Funding your studies in the USA
There are lots of opportunities to fund your postgraduate degree in the USA.
Remember that the ‘sticker price’ of a graduate school fee isn’t the net cost. You can find ways to make your US higher education experience as or more affordable than in the UK.
In this section you can learn about:
Did you know?
- To get a visa, you need to prove you have access to funding for the first year of study
- Assistantships offer funding or tuition waivers in exchange for teaching undergraduate classes, researching or supervising lab work
- Fellowships are outright grants
- There are thousands of external funding bodies offering scholarships
It’s important to be realistic about expenses from the very start. Before you even begin the application process, you should account for:
- Admissions exam fees, if required ($200-250 per sitting)
- Application fees ($50-$100 per university)
- Visa application and Student and Exchange Visitor Information System (SEVIS) fees. This will vary by visa type, but you should anticipate ~$380-$500.
It is very rare for non-US citizens to be eligible for graduate school application and admissions exam fee waivers.

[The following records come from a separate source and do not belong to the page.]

Relaxed structures: YAlO2S

Biaxial strain was applied to YAlO2S in the (001) plane. Positive strain is tensile. Indices refer to the conventional cell of the ordered crystal (P4mm). The atoms and the rest of the lattice relaxed, so that the only stress is the imposed one.

YAlO2S (P4mm), relaxed in HSE06 (VASP):
{"group": "P4mm", "cell": {"a": 3.643, "c": 5.464}, "sites": [["Al", "1b", 0.5, 0.5, 0.3479], ["O", "2c", 0, 0.5, 0.2521], ["S", "1b", 0.5, 0.5, 0.7658], ["Y", "1a", 0, 0, 0.0065]]}

YAlO2S (P4mm), relaxed in PBEsol (VASP):
{"group": "P4mm", "cell": {"a": 3.642, "c": 5.428}, "sites": [["Al", "1b", 0.5, 0.5, 0.3473], ["O", "2c", 0, 0.5, 0.252], ["S", "1b", 0.5, 0.5, 0.7687], ["Y", "1a", 0, 0, 0.0044]]}

YAlO2S (P4mm), relaxed in LDA (Quantum ESPRESSO):
{"group": "P4mm", "cell": {"a": 3.603, "c": 5.381}, "sites": [["Al", "1b", 0.5, 0.5, 0.3467], ["O", "2c", 0, 0.5, 0.2525], ["S", "1b", 0.5, 0.5, 0.7687], ["Y", "1a", 0, 0, 0.004]]}

YAlO2S (P4mm), -1.2% biaxial strain in the (001) plane, relaxed in HSE06 (VASP):
{"group": "P4mm", "cell": {"a": 3.599, "c": 5.509}, "sites": [["Al", "1b", 0.5, 0.5, 0.3497], ["O", "2c", 0, 0.5, 0.2524], ["S", "1b", 0.5, 0.5, 0.7645], ["Y", "1a", 0, 0, 0.0056]]}

YAlO2S (P4mm), -1.2% biaxial strain in the (001) plane, relaxed in PBEsol (VASP):
{"group": "P4mm", "cell": {"a": 3.598, "c": 5.477}, "sites": [["Al", "1b", 0.5, 0.5, 0.3494], ["O", "2c", 0, 0.5, 0.2521], ["S", "1b", 0.5, 0.5, 0.7672], ["Y", "1a", 0, 0, 0.0036]]}

YAlO2S (P4mm), -1.2% biaxial strain in the (001) plane, relaxed in r2SCAN (VASP):
{"group": "P4mm", "cell": {"a": 3.604, "c": 5.519}, "sites": [["Al", "1b", 0.5, 0.5, 0.3499], ["O", "2c", 0, 0.5, 0.2531], ["S", "1b", 0.5, 0.5, 0.7636], ["Y", "1a", 0, 0, 0.0046]]}

YAlO2S (P4mm), -1.2% biaxial strain in the (001) plane, relaxed in LDA (Quantum ESPRESSO):
{"group": "P4mm", "cell": {"a": 3.56, "c": 5.43}, "sites": [["Al", "1b", 0.5, 0.5, 0.3489], ["O", "2c", 0, 0.5, 0.2526], ["S", "1b", 0.5, 0.5, 0.767], ["Y", "1a", 0, 0, 0.0032]]}

YAlO2S (P4mm), -2.4% biaxial strain in the (001) plane, relaxed in HSE06 (VASP):
{"group": "P4mm", "cell": {"a": 3.555, "c": 5.555}, "sites": [["Al", "1b", 0.5, 0.5, 0.3515], ["O", "2c", 0, 0.5, 0.2525], ["S", "1b", 0.5, 0.5, 0.7631], ["Y", "1a", 0, 0, 0.0048]]}

YAlO2S (P4mm), -2.4% biaxial strain in the (001) plane, relaxed in PBEsol (VASP):
{"group": "P4mm", "cell": {"a": 3.554, "c": 5.526}, "sites": [["Al", "1b", 0.5, 0.5, 0.3515], ["O", "2c", 0, 0.5, 0.2521], ["S", "1b", 0.5, 0.5, 0.7656], ["Y", "1a", 0, 0, 0.003]]}

YAlO2S (P4mm), -2.4% biaxial strain in the (001) plane, relaxed in r2SCAN (VASP):
{"group": "P4mm", "cell": {"a": 3.561, "c": 5.565}, "sites": [["Al", "1b", 0.5, 0.5, 0.3517], ["O", "2c", 0, 0.5, 0.2533], ["S", "1b", 0.5, 0.5, 0.7621], ["Y", "1a", 0, 0, 0.0039]]}

YAlO2S (P4mm), -2.4% biaxial strain in the (001) plane, relaxed in LDA (Quantum ESPRESSO):
{"group": "P4mm", "cell": {"a": 3.517, "c": 5.479}, "sites": [["Al", "1b", 0.5, 0.5, 0.351], ["O", "2c", 0, 0.5, 0.2527], ["S", "1b", 0.5, 0.5, 0.7653], ["Y", "1a", 0, 0, 0.0027]]}

YAlO2S (P4mm), -3.6% biaxial strain in the (001) plane, relaxed in HSE06 (VASP):
{"group": "P4mm", "cell": {"a": 3.511, "c": 5.601}, "sites": [["Al", "1b", 0.5, 0.5, 0.3533], ["O", "2c", 0, 0.5, 0.2526], ["S", "1b", 0.5, 0.5, 0.7617], ["Y", "1a", 0, 0, 0.0042]]}

YAlO2S (P4mm), -3.6% biaxial strain in the (001) plane, relaxed in PBEsol (VASP):
{"group": "P4mm", "cell": {"a": 3.51, "c": 5.576}, "sites": [["Al", "1b", 0.5, 0.5, 0.3536], ["O", "2c", 0, 0.5, 0.2521], ["S", "1b", 0.5, 0.5, 0.7639], ["Y", "1a", 0, 0, 0.0026]]}

YAlO2S (P4mm), -3.6% biaxial strain in the (001) plane, relaxed in r2SCAN (VASP):
{"group": "P4mm", "cell": {"a": 3.517, "c": 5.612}, "sites": [["Al", "1b", 0.5, 0.5, 0.3536], ["O", "2c", 0, 0.5, 0.2534], ["S", "1b", 0.5, 0.5, 0.7606], ["Y", "1a", 0, 0, 0.0034]]}

YAlO2S (P4mm), -3.6% biaxial strain in the (001) plane, relaxed in LDA (Quantum ESPRESSO):
{"group": "P4mm", "cell": {"a": 3.474, "c": 5.53}, "sites": [["Al", "1b", 0.5, 0.5, 0.3531], ["O", "2c", 0, 0.5, 0.2527], ["S", "1b", 0.5, 0.5, 0.7635], ["Y", "1a", 0, 0, 0.0023]]}

YAlO2S (P4mm), -3.6% biaxial strain in the (001) plane, other dimensions held, relaxed in HSE06 (VASP):
{"group": "P4mm", "cell": {"a": 3.511, "c": 5.464}, "sites": [["Al", "1b", 0.5, 0.5, 0.3518], ["O", "2c", 0, 0.5, 0.2537], ["S", "1b", 0.5, 0.5, 0.7641], ["Y", "1a", 0, 0, 0.0012]]}

YAlO2S (P4mm), -3.6% biaxial strain in the (001) plane, other dimensions held, relaxed in PBEsol (VASP):
{"group": "P4mm", "cell": {"a": 3.51, "c": 5.429}, "sites": [["Al", "1b", 0.5, 0.5, 0.3518], ["O", "2c", 0, 0.5, 0.2534], ["S", "1b", 0.5, 0.5, 0.7667], ["Y", "1a", 0, 0, 0.9992]]}

YAlO2S (P4mm), -3.6% biaxial strain in the (001) plane, other dimensions held, relaxed in r2SCAN (VASP):
{"group": "P4mm", "cell": {"a": 3.517, "c": 5.474}, "sites": [["Al", "1b", 0.5, 0.5, 0.352], ["O", "2c", 0, 0.5, 0.2545], ["S", "1b", 0.5, 0.5, 0.7631], ["Y", "1a", 0, 0, 0.0003]]}

YAlO2S (P4mm), -3.6% biaxial strain in the (001) plane, other dimensions held, relaxed in LDA (Quantum ESPRESSO):
{"group": "P4mm", "cell": {"a": 3.474, "c": 5.381}, "sites": [["Al", "1b", 0.5, 0.5, 0.3513], ["O", "2c", 0, 0.5, 0.254], ["S", "1b", 0.5, 0.5, 0.7663], ["Y", "1a", 0, 0, 0.9988]]}

Relaxed structures from a DFT study of an adlayer of EtCp on Co/Si-terminated CoSi2(110)

They can include metastable forms and reference structures, such as a clean host or a free molecule. Learned potentials proposed many of the starting structures, and made any amorphous part.

A slab (56 C, 40 Co, 72 H and 80 Si atoms), relaxed in rev-vdW-DF2 with the first 72 atoms held:
248
Lattice="13.1029 0 0 -4.3676 12.3535 0 0 0 27.5" pbc="T T F"
Co 0 0 6
Co 6.551 0 6
Si 2.184 0.772 6
Si 8.735 0.772 6
Si 0 2.316 6
Si 6.551 2.316 6
Co 2.184 3.088 6
Co 8.735 3.088 6
Si 4.368 3.861 6
Si 10.919 3.861 6
Si 2.184 5.405 6
Si 8.735 5.405 6
Co -2.184 6.177 6
Co 4.368 6.177 6
Si 0 6.949 6
Si 6.551 6.949 6
Si -2.184 8.493 6
Si 4.368 8.493 6
Co 0 9.265 6
Co 6.552 9.265 6
Si 2.184 10.037 6
Si 8.735 10.037 6
Si 0 11.581 6
Si 6.551 11.581 6
Co 3.276 0 7.891
Co 9.827 0 7.891
Si 5.46 0.772 7.891
Si 12.011 0.772 7.891
Si 3.276 2.316 7.891
Si 9.827 2.316 7.891
Co -1.092 3.088 7.891
Co 5.459 3.088 7.891
Si 1.092 3.861 7.891
Si 7.643 3.861 7.891
Si -1.092 5.405 7.891
Si 5.46 5.405 7.891
Co 1.092 6.177 7.891
Co 7.643 6.177 7.891
Si 3.276 6.949 7.891
Si 9.827 6.949 7.891
Si 1.092 8.493 7.891
Si 7.643 8.493 7.891
Co -3.276 9.265 7.891
Co 3.276 9.265 7.891
Si -1.092 10.037 7.891
Si 5.46 10.037 7.891
Si -3.276 11.581 7.891
Si 3.276 11.581 7.891
Co 0 0 9.783
Co 6.551 0 9.783
Si 2.184 0.772 9.783
Si 8.735 0.772 9.783
Si 0 2.316 9.783
Si 6.551 2.316 9.783
Co 2.184 3.088 9.783
Co 8.735 3.088 9.783
Si 4.368 3.861 9.783
Si 10.919 3.861 9.783
Si 2.184 5.405 9.783
Si 8.735 5.405 9.783
Co -2.184 6.177 9.783
Co 4.368 6.177 9.783
Si 0 6.949 9.783
Si 6.551 6.949 9.783
Si -2.184 8.493 9.783
Si 4.368 8.493 9.783
Co 0 9.265 9.783
Co 6.552 9.265 9.783
Si 2.184 10.037 9.783
Si 8.735 10.037 9.783
Si 0 11.581 9.783
Si 6.551 11.581 9.783
Si 5.488 0.745 11.683
Si 12.04 0.745 11.683
Si 3.288 2.33 11.654
Si 9.84 2.33 11.654
Co -1.092 3.087 11.701
Co 5.459 3.087 11.701
Si 1.12 3.834 11.683
Si 7.672 3.834 11.683
Si -1.079 5.418 11.654
Si 5.472 5.418 11.654
Co 1.091 6.175 11.701
Co 7.643 6.175 11.701
Si 3.304 6.922 11.683
Si 9.856 6.922 11.683
Si 1.105 8.507 11.654
Si 7.656 8.506 11.654
Co -3.276 9.264 11.701
Co 3.275 9.264 11.701
Si -1.063 10.011 11.683
Si 5.488 10.011 11.683
Si -3.263 11.595 11.654
Si 3.288 11.595 11.654
Co -1.092 12.352 11.701
Co 5.459 12.352 11.701
Si 0.079 2.281 13.44
Si 6.63 2.281 13.44
Si 2.263 5.369 13.44
Si 8.814 5.369 13.44
Si -2.105 8.458 13.44
Si 4.447 8.458 13.44
Si 0.079 11.546 13.44
Si 6.631 11.546 13.44
Si 2.154 0.752 13.565
Si 8.705 0.752 13.564
Co 2.216 3.034 13.556
Co 8.768 3.034 13.556
Si 4.338 3.84 13.565
Si 10.889 3.84 13.565
Co -2.151 6.122 13.556
Co 4.4 6.122 13.556
Si -0.03 6.929 13.564
Si 6.521 6.929 13.565
Co 0.032 9.21 13.556
Co 6.584 9.21 13.556
Si 2.154 10.017 13.565
Si 8.705 10.017 13.564
Co -4.335 12.299 13.556
Co 2.216 12.299 13.556
H 2.584 2.674 15.2
H 9.135 2.675 15.2
H -1.784 5.763 15.2
H 4.767 5.763 15.2
H 0.399 8.851 15.2
H 6.951 8.851 15.2
H -3.968 11.94 15.2
H 2.583 11.94 15.2
C 1.472 0.084 15.321
C 8.024 0.083 15.321
C 3.656 3.172 15.321
C 10.207 3.172 15.321
C -0.712 6.26 15.321
C 5.839 6.261 15.321
C 1.472 9.348 15.321
C 8.023 9.349 15.321
H 4.737 1.184 15.618
H 11.287 1.183 15.617
H 0.368 4.271 15.617
H 6.921 4.273 15.619
H 2.552 7.36 15.617
H 9.105 7.361 15.618
H -1.814 10.45 15.619
H 4.736 10.448 15.617
C 11.02 2.149 16.043
C 4.47 2.151 16.043
C 0.101 5.237 16.042
C 6.653 5.239 16.044
C 2.285 8.326 16.043
C 8.837 8.327 16.043
C -2.082 11.416 16.044
C 4.469 11.414 16.042
H 0.663 2.038 16.174
H 7.216 2.037 16.175
H 2.848 5.126 16.174
H 9.4 5.125 16.174
H -1.519 8.213 16.175
H 5.031 8.214 16.173
H 0.664 11.302 16.174
H 7.215 11.302 16.174
C 1.279 1.156 16.332
C 7.832 1.154 16.333
C 3.464 4.244 16.332
C 10.015 4.243 16.333
C -0.904 7.331 16.333
C 5.647 7.332 16.332
C 1.28 10.419 16.333
C 7.831 10.42 16.332
C 4.72 2.587 17.318
C 11.269 2.584 17.318
C 0.35 5.672 17.318
C 6.903 5.676 17.318
C 2.534 8.761 17.318
C 9.088 8.764 17.318
C 4.718 11.849 17.318
C -1.832 11.853 17.318
C 1.92 0.802 17.477
C 8.471 0.799 17.478
C 4.104 3.89 17.477
C 10.654 3.887 17.478
C -0.264 6.975 17.478
C 6.288 6.979 17.477
C 1.919 10.064 17.478
C 8.472 10.067 17.477
H 5.677 0.846 18.092
H 12.224 0.842 18.092
H 1.306 3.929 18.091
H 7.861 3.935 18.093
H 3.489 7.018 18.092
H 10.045 7.022 18.092
H -0.874 10.112 18.093
H 5.673 10.106 18.091
H 1.947 1.398 18.389
H 8.497 1.393 18.391
C 5.447 1.872 18.416
C 11.995 1.867 18.416
H 4.132 4.485 18.389
H 10.68 4.482 18.391
C 1.076 4.955 18.416
C 7.631 4.961 18.416
H -0.238 7.569 18.391
H 6.315 7.575 18.389
C 3.26 8.044 18.416
C 9.815 8.049 18.416
H 1.945 10.659 18.391
H 8.499 10.662 18.389
C -1.104 11.138 18.416
C 5.444 11.132 18.416
H -0.128 2.348 18.581
H 6.427 2.354 18.579
H 2.056 5.436 18.581
H 8.61 5.443 18.58
H -2.308 8.53 18.579
H 4.239 8.525 18.581
H -0.125 11.62 18.58
H 6.424 11.613 18.581
H 10.272 1.349 19.66
H 3.726 1.354 19.661
H -0.647 4.438 19.659
H 5.91 4.442 19.662
H 1.537 7.526 19.66
H 8.094 7.53 19.661
H -2.825 10.619 19.662
H 3.721 10.615 19.659
C 11.244 1.848 19.753
C 4.698 1.853 19.753
C 0.326 4.936 19.753
C 6.881 4.942 19.754
C 2.509 8.025 19.753
C 9.066 8.03 19.753
C -1.854 11.119 19.754
C 4.693 11.112 19.753
H 4.511 2.868 20.133
H 11.058 2.863 20.133
H 0.14 5.95 20.133
H 6.693 5.958 20.133
H 2.323 9.04 20.134
H 8.879 9.045 20.132
H -2.042 12.134 20.133
H 4.508 12.127 20.133
H 5.283 1.317 20.517
H 11.829 1.311 20.516
H 0.91 4.398 20.516
H 7.467 4.407 20.517
H 3.094 7.488 20.516
H 9.651 7.494 20.516
H -1.268 10.584 20.517
H 5.278 10.575 20.516

A slab (40 Co and 80 Si atoms), relaxed in rev-vdW-DF2 with the first 72 atoms held:
120
Lattice="13.1029 0 0 -4.3676 12.3535 0 0 0 27.5" pbc="T T F"
Co 0 0 6
Co 6.551 0 6
Si 2.184 0.772 6
Si 8.735 0.772 6
Si 0 2.316 6
Si 6.551 2.316 6
Co 2.184 3.088 6
Co 8.735 3.088 6
Si 4.368 3.861 6
Si 10.919 3.861 6
Si 2.184 5.405 6
Si 8.735 5.405 6
Co -2.184 6.177 6
Co 4.368 6.177 6
Si 0 6.949 6
Si 6.551 6.949 6
Si -2.184 8.493 6
Si 4.368 8.493 6
Co 0 9.265 6
Co 6.552 9.265 6
Si 2.184 10.037 6
Si 8.735 10.037 6
Si 0 11.581 6
Si 6.551 11.581 6
Co 3.276 0 7.891
Co 9.827 0 7.891
Si 5.46 0.772 7.891
Si 12.011 0.772 7.891
Si 3.276 2.316 7.891
Si 9.827 2.316 7.891
Co -1.092 3.088 7.891
Co 5.459 3.088 7.891
Si 1.092 3.861 7.891
Si 7.643 3.861 7.891
Si -1.092 5.405 7.891
Si 5.46 5.405 7.891
Co 1.092 6.177 7.891
Co 7.643 6.177 7.891
Si 3.276 6.949 7.891
Si 9.827 6.949 7.891
Si 1.092 8.493 7.891
Si 7.643 8.493 7.891
Co -3.276 9.265 7.891
Co 3.276 9.265 7.891
Si -1.092 10.037 7.891
Si 5.46 10.037 7.891
Si -3.276 11.581 7.891
Si 3.276 11.581 7.891
Co 0 0 9.783
Co 6.551 0 9.783
Si 2.184 0.772 9.783
Si 8.735 0.772 9.783
Si 0 2.316 9.783
Si 6.551 2.316 9.783
Co 2.184 3.088 9.783
Co 8.735 3.088 9.783
Si 4.368 3.861 9.783
Si 10.919 3.861 9.783
Si 2.184 5.405 9.783
Si 8.735 5.405 9.783
Co -2.184 6.177 9.783
Co 4.368 6.177 9.783
Si 0 6.949 9.783
Si 6.551 6.949 9.783
Si -2.184 8.493 9.783
Si 4.368 8.493 9.783
Co 0 9.265 9.783
Co 6.552 9.265 9.783
Si 2.184 10.037 9.783
Si 8.735 10.037 9.783
Si 0 11.581 9.783
Si 6.551 11.581 9.783
Co 9.827 0 11.633
Co -1.092 3.088 11.633
Co 1.092 6.177 11.633
Co 3.276 9.265 11.633
Co 3.276 0 11.661
Si 5.474 0.762 11.698
Si 12.021 0.765 11.7
Si 3.262 2.326 11.698
Si 9.817 2.324 11.7
Co 5.46 3.088 11.661
Si 1.102 3.853 11.7
Si 7.658 3.85 11.698
Si -1.102 5.412 11.7
Si 5.446 5.414 11.698
Co 7.644 6.177 11.661
Si 3.286 6.942 11.7
Si 9.842 6.939 11.698
Si 1.082 8.5 11.7
Si 7.629 8.504 11.698
Co -3.276 9.265 11.66
Si -1.077 10.027 11.699
Si 5.47 10.03 11.7
Si -3.29 11.591 11.698
Si 3.266 11.588 11.7
Si 2.173 0.78 13.529
Si 8.765 0.751 13.55
Si 6.562 2.308 13.529
Si 10.95 3.839 13.55
Si 4.357 3.867 13.53
Si 2.153 5.426 13.55
Si 8.747 5.397 13.529
Si 6.54 6.957 13.528
Si -2.174 8.486 13.529
Si 2.214 10.015 13.55
Si 8.725 10.045 13.529
Si 0.01 11.573 13.529
Co 13.097 0.005 13.579
Si -0.031 2.338 13.55
Co 2.178 3.092 13.579
Co 8.742 3.085 13.579
Co -2.177 6.173 13.579
Co 4.362 6.181 13.579
Si 0.032 6.927 13.55
Si 4.337 8.515 13.55
Co 0.006 9.26 13.579
Co 6.545 9.27 13.579
Si 6.521 11.603 13.55
Co 2.189 12.349 13.579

According to the National Center for Education Statistics, the average yearly fees for a private graduate degree are $23,266. Because there are so many programmes available, some will cost much more and some will cost much less.
Remember that these fees are ‘sticker prices’ and do not include any funding you might receive from the university or an external body.
Public universities usually have lower fees than private institutions, but private institutions might have more funding available.
Full details of the cost of attendance can be found on a university or graduate school's website. When calculating the sticker price of a graduate programme, it's important to find out if the fees are expressed on a:
- Per year basis
- Per semester basis
- Per credit basis
It is very possible to have an affordable graduate education in the USA.
You should also take into account the following when doing your financial planning:
- Room and board
- Books and supplies
- Local and international transportation
- Personal expenses
- Health insurance
Each university will have a published estimated cost of living for their location.
When you receive an offer of admission, the graduate school will tell you your net cost of attendance and how much they expect you to contribute.
By that point in time it might be too late to secure extra funding, so follow the guides in this section and do your research early.